_EXERCISE PROMPT_
The answer must be an exact copy of all the data below.

(Stored items)
================

Calculated properties

ordered Sn₀.₂₅Si₀.₇₅ in Fmm2, orthorhombic, +1% uniaxial strain along [001] / PBEsol (remark: without LO-TO splitting) / highest zone-center phonon: 469 cm-1
ordered Si₂.₅Ge₀.₅C₂ in R3m, rhombohedral / SevenNet-l3i5 (machine-learned potential) (remark: doubtful: it includes the strain energy of another functional's geometry) / formation energy: -0.04 eV/atom
zinc-blende tin carbide, +1.6% uniaxial strain along [110], other dimensions held / PET-MAD-S 1.6 (machine-learned potential) / energy relative to the unstrained cell: 3.355 meV/atom / uniaxial stress, positive in tension: 4.105 GPa
Ag₆GaBi in Pmm2, orthorhombic / PBEsol / density of states within about 0.2 eV of the Fermi level: 0.287 states/eV per atom
molybdenum diselenide, nanosheet, -1% biaxial strain in its plane / revPBE / electron affinity: 3.85 eV
VNbSe₄ in Cmmm, orthorhombic / r2SCAN / density of states within about 0.2 eV of the Fermi level: 0.516 states/eV per atom / spin polarisation near the Fermi level: 55.94 % / largest spin moment on one atom: 1.535 μB
ordered GeS₀.₅Se₀.₅, nanosheet, +2% biaxial strain in its plane / HSE06@PBE / ionization potential: 5.46 eV
PbSrZr₂O₆ in I-42m, tetragonal / MACE-MPA-0 (machine-learned potential) / formation energy: -2.99 eV/atom
BiScO3 in Pnma / PBEsol / lattice constant a: 5.842 Å / lattice constant b: 8.000 Å / lattice constant c: 5.537 Å / density: 7.750 g/cm³ / mean distance to the nearest neighbour: 2.140 Å / shortest distance from Sc to its first shell of neighbours: 2.110 Å
ordered In₀.₇₅Al₀.₂₅Bi in P3m1, trigonal / MS2 / theoretical band gap: 0.00 eV
ordered MgS₀.₅Se₀.₅ in P3m1, trigonal, +1% uniaxial strain along [0001] / GW (G₀W₀@PBE) / theoretical smallest direct gap: 4.370 eV
Hf3P2S3 in P-62m, -3% biaxial strain in the (0001) plane / PBEsol / density of states within about 0.2 eV of the Fermi level: 0.178 states/eV per atom
2H-WSSe in P6₃mc, hexagonal / PBE+D3(BJ) (remark: without LO-TO splitting) / highest zone-center phonon: 416 cm-1 [measured: WSSe (Janus 2H-type monolayer, P3m1): highest zone-centre phonon = 423 cm⁻¹ (monolayer, 10 K, Raman)]
AlBP2 in P-6m2 / r2SCAN / density of states within about 0.4 eV of the Fermi level: 0.271 states/eV per atom
CdCl2-type NiCl2 in R-3m, +2% biaxial strain in the (0001) plane / r2SCAN+rVV10 (remark: without LO-TO splitting) / highest zone-center phonon: 269 cm-1
ordered GeS₀.₂₅Se₀.₇₅ in Pm, monoclinic, -1.6% biaxial strain in the (001) plane / HSE06@PBE / theoretical smallest direct gap: 1.291 eV
Ge2GaSbTe5 in Cm / r2SCAN (remark: doubtful: the gap is so narrow that the bands may be inverted) / hole mass (harmonic mean over directions): 0.158 m_e
ordered Mg₀.₅Zn₀.₅O in P3m1, trigonal, P3m1 order with 50% unlike pairs / r2SCAN / energy relative to the P3m1 order with 17% unlike pairs: -3.770 meV/atom
LiNbSO in Pmm2, orthorhombic / r2SCAN+rVV10 / density of states within about 0.4 eV of the Fermi level: 0.316 states/eV per atom
K₄Ag₂AsBi in Amm2, orthorhombic, +3% biaxial strain in the (001) plane / HSE06@PBE / theoretical band gap: 1.51 eV
SiO2 in C2221, -1% biaxial strain in the (001) plane / CHGNet 0.3.0 (machine-learned potential) / volume: 15.7 Å³/atom [measured: unstrained SiO2 (C2221): volume = 15.08 Å³/atom (diffraction)]
Si₄C₃Ge in Amm2, orthorhombic / PBEsol / lattice constant a: 3.159 Å / lattice constant b: 6.680 Å / lattice constant c: 9.478 Å / density: 3.670 g/cm³ / mean distance to the nearest neighbour: 1.953 Å
WMo3S8 in P-6m2 / GFN1-xTB (tight binding) (remark: doubtful: it relaxed to a cell whose proportions differ from the given one's by over 8%) / electron effective mass: 0.90 m_e
ordered WS₁.₅Se₀.₅ in P2/m, monoclinic / LDA (remark: doubtful: it includes the strain energy of another functional's geometry) / energy relative to the Pmm2 order: -2.043 meV/atom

================

_SOLUTION TO THIS PROBLEM_
Calculated properties

ordered Sn₀.₂₅Si₀.₇₅ in Fmm2, orthorhombic, +1% uniaxial strain along [001] / PBEsol (remark: without LO-TO splitting) / highest zone-center phonon: 469 cm-1
ordered Si₂.₅Ge₀.₅C₂ in R3m, rhombohedral / SevenNet-l3i5 (machine-learned potential) (remark: doubtful: it includes the strain energy of another functional's geometry) / formation energy: -0.04 eV/atom
zinc-blende tin carbide, +1.6% uniaxial strain along [110], other dimensions held / PET-MAD-S 1.6 (machine-learned potential) / energy relative to the unstrained cell: 3.355 meV/atom / uniaxial stress, positive in tension: 4.105 GPa
Ag₆GaBi in Pmm2, orthorhombic / PBEsol / density of states within about 0.2 eV of the Fermi level: 0.287 states/eV per atom
molybdenum diselenide, nanosheet, -1% biaxial strain in its plane / revPBE / electron affinity: 3.85 eV
VNbSe₄ in Cmmm, orthorhombic / r2SCAN / density of states within about 0.2 eV of the Fermi level: 0.516 states/eV per atom / spin polarisation near the Fermi level: 55.94 % / largest spin moment on one atom: 1.535 μB
ordered GeS₀.₅Se₀.₅, nanosheet, +2% biaxial strain in its plane / HSE06@PBE / ionization potential: 5.46 eV
PbSrZr₂O₆ in I-42m, tetragonal / MACE-MPA-0 (machine-learned potential) / formation energy: -2.99 eV/atom
BiScO3 in Pnma / PBEsol / lattice constant a: 5.842 Å / lattice constant b: 8.000 Å / lattice constant c: 5.537 Å / density: 7.750 g/cm³ / mean distance to the nearest neighbour: 2.140 Å / shortest distance from Sc to its first shell of neighbours: 2.110 Å
ordered In₀.₇₅Al₀.₂₅Bi in P3m1, trigonal / MS2 / theoretical band gap: 0.00 eV
ordered MgS₀.₅Se₀.₅ in P3m1, trigonal, +1% uniaxial strain along [0001] / GW (G₀W₀@PBE) / theoretical smallest direct gap: 4.370 eV
Hf3P2S3 in P-62m, -3% biaxial strain in the (0001) plane / PBEsol / density of states within about 0.2 eV of the Fermi level: 0.178 states/eV per atom
2H-WSSe in P6₃mc, hexagonal / PBE+D3(BJ) (remark: without LO-TO splitting) / highest zone-center phonon: 416 cm-1 [measured: WSSe (Janus 2H-type monolayer, P3m1): highest zone-centre phonon = 423 cm⁻¹ (monolayer, 10 K, Raman)]
AlBP2 in P-6m2 / r2SCAN / density of states within about 0.4 eV of the Fermi level: 0.271 states/eV per atom
CdCl2-type NiCl2 in R-3m, +2% biaxial strain in the (0001) plane / r2SCAN+rVV10 (remark: without LO-TO splitting) / highest zone-center phonon: 269 cm-1
ordered GeS₀.₂₅Se₀.₇₅ in Pm, monoclinic, -1.6% biaxial strain in the (001) plane / HSE06@PBE / theoretical smallest direct gap: 1.291 eV
Ge2GaSbTe5 in Cm / r2SCAN (remark: doubtful: the gap is so narrow that the bands may be inverted) / hole mass (harmonic mean over directions): 0.158 m_e
ordered Mg₀.₅Zn₀.₅O in P3m1, trigonal, P3m1 order with 50% unlike pairs / r2SCAN / energy relative to the P3m1 order with 17% unlike pairs: -3.770 meV/atom
LiNbSO in Pmm2, orthorhombic / r2SCAN+rVV10 / density of states within about 0.4 eV of the Fermi level: 0.316 states/eV per atom
K₄Ag₂AsBi in Amm2, orthorhombic, +3% biaxial strain in the (001) plane / HSE06@PBE / theoretical band gap: 1.51 eV
SiO2 in C2221, -1% biaxial strain in the (001) plane / CHGNet 0.3.0 (machine-learned potential) / volume: 15.7 Å³/atom [measured: unstrained SiO2 (C2221): volume = 15.08 Å³/atom (diffraction)]
Si₄C₃Ge in Amm2, orthorhombic / PBEsol / lattice constant a: 3.159 Å / lattice constant b: 6.680 Å / lattice constant c: 9.478 Å / density: 3.670 g/cm³ / mean distance to the nearest neighbour: 1.953 Å
WMo3S8 in P-6m2 / GFN1-xTB (tight binding) (remark: doubtful: it relaxed to a cell whose proportions differ from the given one's by over 8%) / electron effective mass: 0.90 m_e
ordered WS₁.₅Se₀.₅ in P2/m, monoclinic / LDA (remark: doubtful: it includes the strain energy of another functional's geometry) / energy relative to the Pmm2 order: -2.043 meV/atom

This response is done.